Last year, Intel talked up the prospect of bringing to market a solid-state drive (SSD) that would allow users to overclock its controller and increase performance through intuitive user interfaces.
The overclock-enabled SSD was expected to be out near the start 2014. But New Years came and went and nothing appeared.
Today, Intel announced it would not release a user-customizable SSD after all. Instead, it is opting instead to push the processor clock speed on its next-generation SSD, the 730 Series, to its limit in the factory and then offer it with its typical 5-year warranty.
The new 730 Series SSD is aimed at those who need speed for digital content creation, video capture and editing and extreme gaming.
The reason Intel chose not to release a user-customizable SSD, executives said during a teleconference, is because the company could not offer a full warranty on a product whose performance could be manipulated by users.
Intel is now calling the 730 Series SSD its "flagship consumer drive" with a 50% increase in controller speed and a 20% increase in the NAND flash bus speed compared to its predecessor - the SSD 530 series. The new SSD will ship to distributors on March 18. Preorders are available today.
Intel increased the controller clock speed from 400MHz to 600MHz, and increased NAND bus speeds from 83MHz to 100MHz.
"We decided to push it as far as we could in the factory and then lock it down there," said Justin Whitney, an Intel marketing manager.
The 730 Series SSD comes in 240GB and 480GB capacities. The drives do not have native data encryption capability, as do some other SSD models. While pricing is not yet available, the drive will sell for "just under" $1 per gigabyte of capacity, according to Whitney. Many consumer SSDs today sell for 60 cents to 70 cents per gigabyte of capacity.
Factory overclocking and RAID
By overclocking the processor, Intel said the 730 Series SSD is now its highest performance consumer drive for uncompressible workloads, boasting up to 550MB/s sequential read and 450MB/s sequential write speeds.

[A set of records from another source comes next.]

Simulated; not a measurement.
{"formula": "TiTa3Ru4", "space_group": "Pmmm", "property": "magnetic ground state among collinear orders", "method": {"name": "r²SCAN", "program": "dft", "known_error": "On metals with no moment on V to Ni or in an f shell in our tests, it told rightly whether a magnet has a net moment or is an antiferromagnet in 4 of 7, gave moments to 7 of 18 that have no magnetic order, and made weak magnets' moments several times too large. Its competing phases and elements may have used any of our builds. Put on one zero, their energies agreed within 0.13 meV per atom in nine of ten, but about one magnetic run in fifty ended in another state."}, "notes": ["The moments are spins alone, and a site's is that within a sphere whose radius is about 0.4 of its atom's shortest bond.", "A label such as Ta1 counts that element's sites, in the structure's order.", "The values with spin–orbit coupling rest on a further run, with no atom moved and the spins started along c. All the others leave it out.", "The polarisation is averaged over about 0.1 eV.", "The magnetic orders were compared without spin–orbit coupling, which is strong on Ru, and can change which is lowest."], "caution": "Some of these results are doubtful; see the notes after them.", "values": {"magnetic_order": "ferromagnetic", "kind_of_order_is_decided_in_this_method": true, "net_moment_μB_per_formula_unit": 1.2, "magnetisation_T": 0.11, "site_moments_μB": {"Ta1": 0.06, "Ta2": 0.03, "Ru1": 0.12, "Ru2": 0.47, "Ru3": 0.27}, "spin_polarisation_at_fermi_level_percent": 38, "with_spin_orbit": {"sizes_of_spin_moments_μB": {"Ru": {"from": 0.12, "to": 0.47}}, "net_spin_moment_μB_per_formula_unit": 1.18}, "without_it_on_the_same_k_points": {"sizes_of_spin_moments_μB": {"Ru": {"from": 0.12, "to": 0.47}}, "net_spin_moment_μB_per_formula_unit": 1.2}, "list_of_orders": [{"order": "parallel spins", "energy_meV_per_magnetic_atom": 0}, {"order": "spins opposed in none of the Ru2–Ru2 pairs at 3.09 Å and all at 4.46 Å (0.3 μB on only 1/3 of the Ru)", "energy_meV_per_magnetic_atom": 4.4}, {"order": "spins opposed in none of the Ru2–Ru2 pairs at 3.09 Å, all of the Ru3–Ru3 pairs at 4.30 Å and none of the Ru2–Ru2 pairs at 4.46 Å", "energy_meV_per_magnetic_atom": 6.2}, {"order": "spins opposed in all of the Ru2–Ru2 pairs at 3.09 Å, none of the Ru3–Ru3 pairs at 4.30 Å and none of the Ru2–Ru2 pairs at 4.46 Å (0.2 μB on Ru)", "energy_meV_per_magnetic_atom": 8.2}]}, "structure": {"cell": {"a": 3.091, "b": 4.458, "c": 8.952}, "sites": [["Ti", "1a", 0, 0, 0], ["Ta", "1c", 0, 0, 0.5], ["Ta", "2r", 0, 0.5, 0.25], ["Ru", "1f", 0.5, 0.5, 0], ["Ru", "1h", 0.5, 0.5, 0.5], ["Ru", "2s", 0.5, 0, 0.2398]], "relaxed_in": "r²SCAN", "starting_structure": "a calculated one from the Alexandria database"}, "ground_state": {"method": "r²SCAN", "program": "dft", "energy_above_hull_meV_per_atom": 69}, "notes_on_the_results": {"notes": ["By their coarse meshes of k-points, the list's energies can be several meV off.", "DFT often gives a metal weak moments that the real one lacks, so this one's may not be real.", "This is the lowest state found from 17 collinear starts. The list's distances and energies, per magnetic atom, are from rougher runs with fewer k-points, on the structure relaxed from parallel spins. With the two compared states relaxed and with the full k-points, the best other state lies 5.0 meV per magnetic atom higher. The list leaves out further states, from +6.8 up. The atoms that count as magnetic here are 3/4 of the Ru."]}}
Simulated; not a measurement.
{"formula": "Y2SiO5", "space_group": "C2/c", "property": "relaxed structure and ground state", "method": {"name": "r²SCAN", "program": "dft", "in_general": "The crystal is relaxed with density functional theory in a plane-wave PAW code, using r²SCAN, a meta-GGA functional, with spin. DFT starts from a learned potential's guess (PET-MAD or PET-OMat) where that lies near the starting structure, and from the starting structure too where the guess goes far. A few collinear magnetic orders are tried wherever a moment survives, and the relaxation keeps the starting symmetry unless such an order lowers it. All this is at 0 K, for perfectly ordered crystals, without zero-point energy, spin–orbit coupling, a Hubbard U or long-range dispersion forces."}, "values": {"volume_Å3_per_atom": 13.4, "density_g_per_cm3": 4.43, "formation_energy_eV_per_atom": -3.656, "cohesive_energy_eV_per_atom": 7.04, "band_gap_eV": 5.46, "least_direct_gap_eV": 5.46, "magnetic_order": "none"}, "structure": {"cell": {"a": 14.434, "b": 6.736, "c": 10.424, "beta": 122.21}, "sites": [["Y", "8f", 0.0366, 0.2446, 0.4652], ["Y", "8f", 0.1415, 0.1237, 0.8351], ["Si", "8f", 0.1814, 0.4094, 0.3076], ["O", "8f", 0.0179, 0.0955, 0.8976], ["O", "8f", 0.0896, 0.4984, 0.1419], ["O", "8f", 0.1191, 0.2131, 0.3203], ["O", "8f", 0.2037, 0.1465, 0.6752], ["O", "8f", 0.2005, 0.4322, 0.9375]], "relaxed_in": "r²SCAN", "starting_structure": "a measured one from the Crystallography Open Database", "before_relaxation": {"space_group": "C2/c", "cell": {"a": 14.402, "b": 6.721, "c": 10.41, "beta": 122.2}, "sites": [["Y", "8f", 0.037, 0.243, 0.466], ["Y", "8f", 0.141, 0.122, 0.835], ["Si", "8f", 0.181, 0.407, 0.308], ["O", "8f", 0.015, 0.102, 0.897], ["O", "8f", 0.089, 0.498, 0.143], ["O", "8f", 0.118, 0.213, 0.318], ["O", "8f", 0.202, 0.157, 0.67], ["O", "8f", 0.203, 0.429, 0.94]]}}, "measured": ["Measured at an unlisted temperature: a = 14.402 Å, b = 6.721 Å, c = 10.410 Å and β = 122.20° (Kristallografiya 15, 926, 1970; COD 1542007). The relaxed volume is 0.6% larger. In the measured cell, the relaxed fractional coordinates put every atom within 0.09 Å of its measured place."], "notes_on_the_results": {"notes": ["Relaxed Y₂SiO₅: space group C2/c, 32 atoms in the primitive cell, 13.40 Å³ per atom, 4.43 g/cm³", "Neighbours: Y1 has 7 O at 2.21 to 2.61 Å [1 more O at 3.34 Å]. Y2 has 6 O (1 at 2.21, 3 at 2.28 and 2 at 2.29 Å) [1 more O at 3.08 Å]. Si has 4 O (1 at 1.61, 2 at 1.63 and 1 at 1.64 Å) [SiO₄ tetrahedron, angles 102 to 114°]. O1 has 4 Y (2 at 2.21, 1 at 2.29 and 1 at 2.37 Å). O2, O4 and O5 have 1 Si at 1.61 to 1.63 Å and 2 Y at 2.28 to 2.34 Å. O3 has 1 Si at 1.64 Å and 3 Y (1 at 2.29, 1 at 2.38 and 1 at 2.61 Å). The shortest Y–Si distance is 3.11 Å and Y–Y 3.41 Å.", "Formation energy: −3.656 eV per atom, from hcp Y (space group P6_3/mmc, ferromagnetic in r²SCAN, unlike the real metal; the moments lower it by about 40 meV per atom), Si (space group Fd-3m) and O₂ molecules.", "Magnetism: no moments survive from a start with parallel spins.", "Band gap (r²SCAN): 5.46 eV, direct, at Γ."]}, "run_times": {"this_calculation": ["The learned potential PET-MAD, first guess at the structure, which DFT may not use (32 atoms): 14 s on 4 vCPUs (Intel Xeon).", "r²SCAN single point (32 atoms, 30 k-points, spin-polarised): 14 s on 16 vCPUs (AMD EPYC).", "r²SCAN single point (32 atoms, 108 k-points): 31 s on 4 vCPUs (Intel Xeon 6975P-C).", "r²SCAN relaxation (32 atoms, 30 k-points, 6 steps): 27 s on 16 vCPUs (AMD EPYC).", "r²SCAN single point with band energies (32 atoms, 30 k-points, bands at 65 k-points): 25 s on 16 vCPUs (AMD EPYC).", "r²SCAN single point with band energies (32 atoms, 30 k-points, bands at 21 k-points): 26 s on 4 vCPUs (AMD EPYC 9R45).", "Together these used 22 vCPU-minutes."]}}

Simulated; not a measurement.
{"formula": "Ta2V3P2", "space_group": "C2/m", "property": "plasma frequency and Fermi velocity", "method": {"name": "r²SCAN", "program": "The DFT code and BoltzTraP2 26.3.1", "known_error": "In our tests on 28 metals, its plasma frequencies missed the measured ones by 13% in the median and were mostly too high, most of all in the magnets Fe and FeSn, at 1.7 and 2.6 times the measured."}, "notes": ["BoltzTraP2 interpolated the bands from 1513 irreducible k-points. The sums over the Fermi surface are at 300 K, without spin–orbit coupling. The plasma frequency is Drude's, unscreened. All electrons are taken to have one mean free path λ, which isn't calculated. Correlations that make electrons heavier are left out."], "structure": {"cell": {"a": 9.328, "b": 3.349, "c": 6.803, "beta": 113.17}, "sites": [["Ta", "4i", 0.3683, 0, 0.2105], ["V", "2a", 0, 0, 0], ["V", "4i", 0.1294, 0, 0.4376], ["P", "4i", 0.3369, 0, 0.7852]], "relaxed_in": "r²SCAN", "starting_structure": "a calculated one from the Alexandria database"}, "values": {"plasma_frequency_eV": 3.31, "rms_fermi_velocity_1e5_m_per_s": 2.82, "resistivity_times_mean_free_path_1e-16_ohm_m2": 14.2, "lowest_plasma_frequency_eV": 3.2, "highest_plasma_frequency_eV": 3.42, "resistivity_times_mean_free_path_along_best_axis_1e-16_ohm_m2": 13.2, "resistivity_times_mean_free_path_along_worst_axis_1e-16_ohm_m2": 15.4}, "ground_state": {"method": "r²SCAN", "program": "dft", "energy_above_hull_meV_per_atom": 74, "magnetic_order": "none"}, "notes_on_the_results": {"notes": ["The plasma frequency is 3.42 eV along b, 3.30 at 5° from c and 3.20 at 5° from the normal to the bc plane, with a root mean square of 3.31. On their own k-mesh, these sums have 0.74 states per eV and atom at the Fermi level.", "The resistivity times λ is 13.2 × 10⁻¹⁶ Ω m² along b, 14.1 at 18° from [101] and 15.4 along [10−1], with a harmonic mean of 14.2."]}, "run_times": {"this_property": ["r²SCAN single point with band energies, 5 runs (7 atoms, 480 k-points): from 9 s (bands at 216 k-points) to 15 s (bands at 1,513 k-points) on 16 vCPUs (AMD EPYC), summing to 54 s.", "BoltzTraP2, band interpolation and Boltzmann transport, 3 runs (7 atoms): from 3 s (5 bands, 216 irreducible k-points) to 12 s (6 bands, 1,513 irreducible k-points) on 4 vCPUs (AMD EPYC), summing to 19 s.", "Together these used 16 vCPU-minutes."]}}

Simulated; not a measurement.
{"formula": "Fe3Sn2Ge", "space_group": "P6/mmm", "property": "electric field gradients and quadrupole couplings", "method": {"name": "r²SCAN", "program": "dft", "known_error": "In our tests on 74 crystals, none a known magnet or with a U, 83 quadrupole couplings lay typically 10% from the measured ones, but small ones can be far off, and in four salts with nearly degenerate d orbitals Fe's Mössbauer splittings were mostly 1.6 to 3 times too large."}, "notes": ["The gradients are for atoms at rest. Vzz is the tensor's principal value of largest size. A coupling is the size of eQVzz/h, for the isotope's tabulated quadrupole moment Q (Stone, IAEA, INDC(NDS)-0833, 2021).", "Spin–orbit coupling is left out, which can move the gradients at and beside Sn. In our tests it moved some heavy elements' by next to nothing, and Bi's in Bi₂Se₃ by over half.", "The gradients are those of the magnetic state, whose order, uneven filling of the orbitals or slight distortion can give a site a gradient or an asymmetry that the structure's symmetry forbids. Where it makes a site's atoms differ, the largest is given. An NQR line leaves out the hyperfine field of that order, which would split it.", "The remaining notes are on the crystal's structure and ground state.", "r²SCAN puts the magnetic metals Cr, Fe and Co too low in energy beside many of their compounds, so one that has been made can seem unstable, most of all where that element is among its competing phases. r²SCAN puts grey tin, the reference for Sn, about 0.1 eV per atom too far below white tin, the metal (against the real difference in Mehl et al., arXiv:2010.07168). So a metal's formation energy can be about 0.1 eV too high for each Sn atom, as our fit to measured intermetallics also finds, with a wide scatter. That changes its energy above the hull only where elemental Sn is a competing phase.", "r²SCAN can give a metal moments that are too large, or that the real one lacks, and can choose the wrong order."], "caution": "Some of these results are doubtful; see the notes after them.", "values": {"sites": {"Fe": {"Vzz_1e21_V_per_m2": -5.93, "asymmetry": 0.56}, "Sn": {"Vzz_1e21_V_per_m2": -19.5, "asymmetry": 0.0}, "Ge": {"Vzz_1e21_V_per_m2": 24.9, "asymmetry": 0.0, "Vzz_axis": "along c", "isotope": "73Ge", "quadrupole_coupling_size_MHz": 118, "highest_NQR_line_MHz": 19.7}}}, "structure": {"cell": {"a": 5.122, "c": 4.573}, "sites": [["Fe", "3f", 0.5, 0, 0], ["Sn", "2d", "1/3", "2/3", 0.5], ["Ge", "1a", 0, 0, 0]], "relaxed_in": "r²SCAN", "starting_structure": "a calculated one from the Open Quantum Materials Database"}, "ground_state": {"method": "r²SCAN", "program": "dft", "energy_above_hull_meV_per_atom": 117, "magnetic_order": "ferromagnetic"}, "notes_on_the_results": {"notes": ["By Löwdin's projections, Ge's p orbital along the axis of Vzz holds 0.69 electrons, and the two across it 1.14 each on average. These counts move charge from anions to cations, so they compare only between sites with like neighbours, and to about 0.03 electron. In our tests such counts followed large changes of a gradient, but not always those of about 10%.", "At Fe and Sn, a coarser mesh of k-points may change the gradient by up to a quarter, or by 0.04 × 10²¹ V/m² where it is small."]}, "run_times": {"this_property": ["r²SCAN single point with electric field gradients (6 atoms, 4,608 k-points, spin-polarised): 45 s on 16 vCPUs (AMD EPYC).", "r²SCAN single point with electric field gradients (6 atoms, 2,058 k-points, spin-polarised): 1.7 min on 4 vCPUs (AMD EPYC).", "r²SCAN single point (6 atoms, 1,200 k-points, spin-polarised): 56 s on 4 vCPUs (AMD EPYC).", "Together these used 22 vCPU-minutes."]}}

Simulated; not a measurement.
{"formula": "TiTaInC", "space_group": "P-6m2", "property": "electric field gradients and quadrupole couplings", "method": {"name": "r²SCAN", "program": "dft", "known_error": "In our tests on 74 crystals, 83 quadrupole couplings of various elements lay typically 10% from the measured ones, and within 25% four times in five, though small ones can be far off."}, "notes": ["The gradients are for atoms at rest. Vzz is the tensor's principal value of largest size. A coupling is the size of eQVzz/h, for the isotope's tabulated quadrupole moment Q (Stone, IAEA, INDC(NDS)-0833, 2021). A site's number counts its element's sites in the structure's order.", "Spin–orbit coupling is left out, which can move the gradients at and beside Ta and In. In our tests it moved some heavy elements' by next to nothing, and Bi's in Bi₂Se₃ by over half."], "caution": "Some of these results are doubtful; see the notes after them.", "values": {"sites": {"Ti": {"Vzz_1e21_V_per_m2": 1.97, "asymmetry": 0.0, "isotope": "49Ti", "quadrupole_coupling_size_MHz": 11.8, "highest_NQR_line_MHz": 2.52}, "Ta": {"Vzz_1e21_V_per_m2": 12.9, "asymmetry": 0.0, "isotope": "181Ta", "quadrupole_coupling_size_MHz": 987, "highest_NQR_line_MHz": 211}, "In1": {"Vzz_1e21_V_per_m2": -19.9, "asymmetry": 0.0, "Vzz_axis": "along c", "isotope": "115In", "quadrupole_coupling_size_MHz": 371, "highest_NQR_line_MHz": 61.8}, "In2": {"Vzz_1e21_V_per_m2": -22.5, "asymmetry": 0.0, "Vzz_axis": "along c", "isotope": "115In", "quadrupole_coupling_size_MHz": 421, "highest_NQR_line_MHz": 70.1}, "C": {"Vzz_1e21_V_per_m2": 0.18, "asymmetry": 0.0}}}, "structure": {"cell": {"a": 3.118, "c": 14.391}, "sites": [["Ti", "2g", 0, 0, 0.3327], ["Ta", "2h", "1/3", "2/3", 0.1687], ["In", "1a", 0, 0, 0], ["In", "1d", "1/3", "2/3", 0.5], ["C", "2i", "2/3", "1/3", 0.2557]], "relaxed_in": "r²SCAN", "starting_structure": "a calculated one from the Open Quantum Materials Database"}, "ground_state": {"method": "r²SCAN", "program": "dft", "energy_above_hull_meV_per_atom": 0, "magnetic_order": "none"}, "notes_on_the_results": {"notes": ["By Löwdin's projections, In1's p orbital along the axis of Vzz holds 1.01 electrons, and the two across it 0.66 each on average; In2's p orbital along the axis of Vzz holds 1.07 electrons, and the two across it 0.67 each on average. These counts move charge from anions to cations, so they compare only between sites with like neighbours, and to about 0.03 electron. In our tests such counts followed large changes of a gradient, but not always those of about 10%.", "At Ti, Ta and C, a coarser mesh of k-points may change the gradient by up to a quarter, or by 0.04 × 10²¹ V/m² where it is small."]}, "run_times": {"this_property": ["r²SCAN single point with electric field gradients (8 atoms, 4,056 k-points): 17 s on 16 vCPUs (AMD EPYC).", "r²SCAN single point with electric field gradients (8 atoms, 2,000 k-points): 28 s on 4 vCPUs (AMD EPYC).", "r²SCAN single point (8 atoms, 1,024 k-points): 26 s on 4 vCPUs (AMD EPYC).", "Together these used 8.1 vCPU-minutes."]}}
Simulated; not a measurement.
{"formula": "Nb5IrPt4", "space_group": "P4/mmm", "property": "orbital make-up of the electronic states", "method": {"name": "r²SCAN, with Löwdin's projections of the states", "program": "our DFT code", "known_error": "In our tests on 61 crystals, our DFT code and VASP agreed within 0.05 eV on a centre and 1 point on a share nine times in ten, but another choice of orbitals often changes a share by 10 to 60% of itself, and typically moves a centre by 0.1 eV, or by 0.3 for an early metal's d and 0.7 for a metal's p."}, "notes": ["Our DFT code projects the states on free atoms' orbitals, made orthogonal by Löwdin's method, and our own script averages over energy, so counts and shares are approximate.", "A shell's centre is the mean energy of the middle 80% of its filled states, over all its element's atoms, and its marks are the means around their 10% and 90% points. Its count includes its share of the bonds, so a formally empty shell has one too.", "Energies are from the Fermi level, and states are counted down to −12 eV, or −17 for Nb 4d. A shell may have gaps between its marks, so its centre is a mean and needn't be a level. Weight in a distant band can pull a mark far out, and the centre too.", "Densities of states are of both spins, and are converged to about 5%, except beside narrow peaks and in dips. Those at the Fermi level are averaged over about 0.1 eV, so beside a steep edge they take in its tail.", "The rest of the states lies in shells that aren't named, such as most elements' outer s, or in no orbital, as between the atoms. Most metals' empty p shells aren't projected on, so their neighbours' counts and shares take in part of that weight.", "These states are calculated without spin–orbit coupling, which would split Ir 5d and Pt 5d."], "structure": {"cell": {"a": 2.814, "c": 20.329}, "sites": [["Nb", "1a", 0, 0, 0], ["Nb", "2g", 0, 0, 0.2017], ["Nb", "2g", 0, 0, 0.4044], ["Ir", "1d", 0.5, 0.5, 0.5], ["Pt", "2h", 0.5, 0.5, 0.1007], ["Pt", "2h", 0.5, 0.5, 0.3015]], "relaxed_in": "r²SCAN", "starting_structure": "a calculated one from the Alexandria database"}, "values": {"filled_shells": {"Nb 4d": {"electrons_per_atom": 4.2, "centre_eV": -2.58, "lower_mark_eV": -5.7, "upper_mark_eV": -0.5}, "Ir 5d": {"electrons_per_atom": 7.8, "centre_eV": -3.3, "lower_mark_eV": -5.3, "upper_mark_eV": -1.1}, "Pt 5d": {"electrons_per_atom": 8.8, "centre_eV": -4.16, "lower_mark_eV": -5.9, "upper_mark_eV": -2.0}}, "states_at_the_fermi_level_per_eV_per_atom": 0.59, "mean_states_per_eV_per_atom_in_ranges_from_the_fermi_level": {"−1.5 to 0 eV": 0.87, "−0.3 to 0 eV": 0.7, "0 to 0.3 eV": 0.54, "0 to 1.5 eV": 0.71}, "shares_at_the_fermi_level_percent": {"Nb 4d": 67, "Pt 5d": 18, "Ir 5d": 5, "the rest": 10}, "states_at_the_fermi_level_per_eV_per_atom_of_its_element": {"Nb 4d": 0.79, "Ir 5d": 0.31, "Pt 5d": 0.27}}, "ground_state": {"method": "r²SCAN", "program": "our DFT code", "energy_above_hull_meV_per_atom": 0, "magnetic_order": "none"}, "notes_on_the_results": {"notes": ["Within 1.5 eV of the Fermi level the density of states, per eV and atom and averaged over about 0.1 eV, is highest (1.08) at −1.40 eV. Within 1.5 eV of the Fermi level it is lowest (0.53) at +0.25 eV."]}, "run_times": {"this_property": ["Our DFT code, r²SCAN single point with density of states (10 atoms, 507 k-points, 2,116-point k-mesh for the density of states): 22 s on 16 vCPUs (AMD EPYC)."]}}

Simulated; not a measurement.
{"formula": "V5Si3", "space_group": "I4/mcm", "property": "relaxed structure and ground state", "method": {"name": "r²SCAN+rVV10", "program": "dft", "in_general": "The crystal is relaxed with density functional theory in a plane-wave PAW code, using r²SCAN+rVV10, with spin. That is r²SCAN, a meta-GGA functional, with the nonlocal rVV10 term for dispersion forces. DFT starts from a learned potential's guess (PET-MAD or PET-OMat) where that lies near the starting structure, and from the starting structure too where the guess goes far. A few collinear magnetic orders are tried wherever a moment survives, and the relaxation keeps the starting symmetry unless such an order lowers it. All this is at 0 K, for perfectly ordered crystals, without zero-point energy, spin–orbit coupling or a Hubbard U."}, "structure": {"cell": {"a": 9.335, "c": 4.687}, "sites": [["V", "4b", 0, 0.5, 0.25], ["V", "16k", 0.0745, 0.2246, 0], ["Si", "4a", 0, 0, 0.25], ["Si", "8h", 0.166, 0.666, 0]], "relaxed_in": "r²SCAN+rVV10", "starting_structure": "a measured one from the Crystallography Open Database", "before_relaxation": {"space_group": "I4/mcm", "cell": {"a": 9.429, "c": 4.756}, "sites": [["V", "4b", 0, 0.5, 0.25], ["V", "16k", 0.074, 0.223, 0], ["Si", "4a", 0, 0, 0.25], ["Si", "8h", 0.17, 0.67, 0]]}}, "values": {"volume_Å3_per_atom": 12.76, "density_g_per_cm3": 5.51, "formation_energy_eV_per_atom": -0.637, "cohesive_energy_eV_per_atom": 5.53, "band_gap_eV": 0.0, "magnetic_order": "none"}, "measured": ["Measured at an unlisted temperature: a = 9.429 Å and c = 4.756 Å (Acta Chemica Scandinavica 9, 1107, 1955; COD 1539602). The relaxed volume is 3.4% smaller. In the measured cell, the relaxed fractional coordinates put every atom within 0.06 Å of its measured place."], "notes_on_the_results": {"notes": ["Relaxed V₅Si₃: space group I4/mcm, 16 atoms in the primitive cell, 12.76 Å³ per atom, 5.51 g/cm³", "Neighbours: V1 has 10 V (2 at 2.34 and 8 at 2.91 Å) and 4 Si at 2.48 Å. V2 has 6 Si at 2.47 to 2.70 Å and 9 V at 2.65 to 3.12 Å. Si1 has 2 Si at 2.34 Å and 8 V at 2.50 Å. Si2 has 10 V (2 at 2.47, 4 at 2.48 and 4 at 2.70 Å).", "Formation energy: −0.637 eV per atom, from bcc V (space group Im-3m) and Si (space group Fd-3m).", "Cohesive energy: 5.53 eV per atom, from free atoms. The elements' own are V 4.93, Si 4.82. The calculated values leave out spin–orbit coupling, which lowers the cohesive energy of this crystal by 0.04 eV per atom, to 5.49. That estimate has only the changes in the elements' own cohesive energies.", "Magnetism: no moments. No lower state came from starting with parallel or opposed spins.", "Band gap (r²SCAN+rVV10): none, so it is a metal. The density of states at the Fermi level, averaged over about 0.1 eV, is 0.57 per eV per atom."]}, "run_times": {"this_calculation": ["r²SCAN+rVV10 single point, 2 runs (16 atoms): 6 s (160 k-points, light settings) and 7 s (45 k-points, spin-polarised) on 4 vCPUs (AMD EPYC).", "r²SCAN+rVV10 single point, 14 runs: from 5 s (16 atoms, 160 k-points, spin-polarised, light settings) to 16 s (32 atoms, 80 k-points, spin-polarised, light settings) on 16 vCPUs, summing to 1.9 min.", "r²SCAN+rVV10 relaxation (16 atoms, 180 k-points, 6 steps): 13 s on 16 vCPUs (Intel Xeon).", "r²SCAN+rVV10 single point with band energies (16 atoms, 320 k-points, bands at 129 k-points): 9 s on 16 vCPUs (AMD EPYC).", "Together these used 38 vCPU-minutes."]}}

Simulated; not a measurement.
{"formula": "NiHf2S4", "space_group": "Cm", "property": "elastic stiffness", "method": {"name": "r²SCAN, from the stresses under strains of about 1% with the atoms relaxed, at 0 K", "program": "dft", "known_error": "In our tests of r²SCAN on semiconductors and insulators without moments, the bulk modulus was typically 6% from the measured one (167 crystals), and the shear modulus 4%, mostly too high (57)."}, "notes": ["The constants are the independent ones, in Voigt's notation, with x along a and y in the plane of a and b.", "The first three moduli are a polycrystal's, as Hill's means of Reuss's and Voigt's bounds, and they give the sound speeds and the Debye temperature. The hydrostatic bulk modulus is a single crystal's, in the limit of zero pressure. The minimum conductivity is Cahill's estimate of what vibrations alone would carry in the same solid fully disordered, at high temperature, and isn't the crystal's.", "An elastically stable crystal can still have unstable vibrations.", "The values leave out spin–orbit coupling."], "caution": "The crystal's structure or ground state is in some doubt; see the notes after the results.", "structure": {"cell": {"a": 13.202, "b": 3.657, "c": 6.251, "beta": 118.33}, "sites": [["Ni", "2a", 0, 0, 0], ["Hf", "2a", 0.1776, 0, 0.5025], ["Hf", "2a", 0.6718, 0, 0.0093], ["S", "2a", 0.0508, 0, 0.7089], ["S", "2a", 0.3012, 0, 0.2972], ["S", "2a", 0.5464, 0, 0.2173], ["S", "2a", 0.8017, 0, 0.798]], "relaxed_in": "r²SCAN", "starting_structure": "a guess, made by putting other elements into another crystal's structure, and relaxing or resizing it with learned potentials"}, "values": {"bulk_modulus_GPa": 79.8, "shear_modulus_GPa": 46.4, "young_modulus_GPa": 117, "poisson_ratio": 0.26, "elastically_stable": true, "elastic_constants_GPa": {"C11": 123, "C12": 30.7, "C13": 56.8, "C22": 183, "C23": 56.5, "C33": 135, "C44": 64.1, "C55": 53.6, "C66": 31.4, "C15": -1.3, "C25": 2.6, "C35": -20.4, "C46": -8.1}, "density_g_per_cm3": 6.8, "hydrostatic_bulk_modulus_GPa": 78.6, "bulk_modulus_bounds_GPa": [78.6, 81.1], "shear_modulus_bounds_GPa": [43.1, 49.7], "universal_anisotropy_index": 0.79, "bulk_over_shear_modulus": 1.72, "young_moduli_along_x_y_z_GPa": [98.4, 157, 91.3], "linear_compressibilities_along_x_y_z_per_TPa": [5.49, 3.32, 3.91], "longitudinal_sound_speed_km_per_s": 4.56, "transverse_sound_speed_km_per_s": 2.61, "mean_sound_speed_km_per_s": 2.9, "debye_temperature_K": 324, "minimum_lattice_thermal_conductivity_W_per_m_K": 0.77}, "ground_state": {"method": "r²SCAN", "program": "dft", "energy_above_hull_meV_per_atom": 13, "magnetic_order": "none"}, "notes_on_the_results": {"notes": ["The remaining notes are on the crystal's structure and ground state.", "In r²SCAN, a gap as narrow as this crystal's is often half the real one, or less."]}, "run_times": {"this_property": ["r²SCAN relaxation in a fixed cell for the elastic constants, 8 runs (7 atoms, 3,971 k-points): from 8.3 min to 17 min (both of those: 6 steps) on 16 vCPUs (AMD EPYC), summing to 1.7 h."]}}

A 730 Series SSD can nearly saturate a SATA 3 (6Gbps or 600MB/s) interface, according to Whitney.
While the read and write performance of the new 730 Series SSD only slightly higher than of the previous 530 Series SSD, an Intel spokesman said the new drive also has more consistent performance and lower latency.
"Together with increased clock speeds, lower latency, and consistent performance across both compressible and incompressible data types, the 730 Series is an overall higher performance drive," he said in an email replay to Computerworld.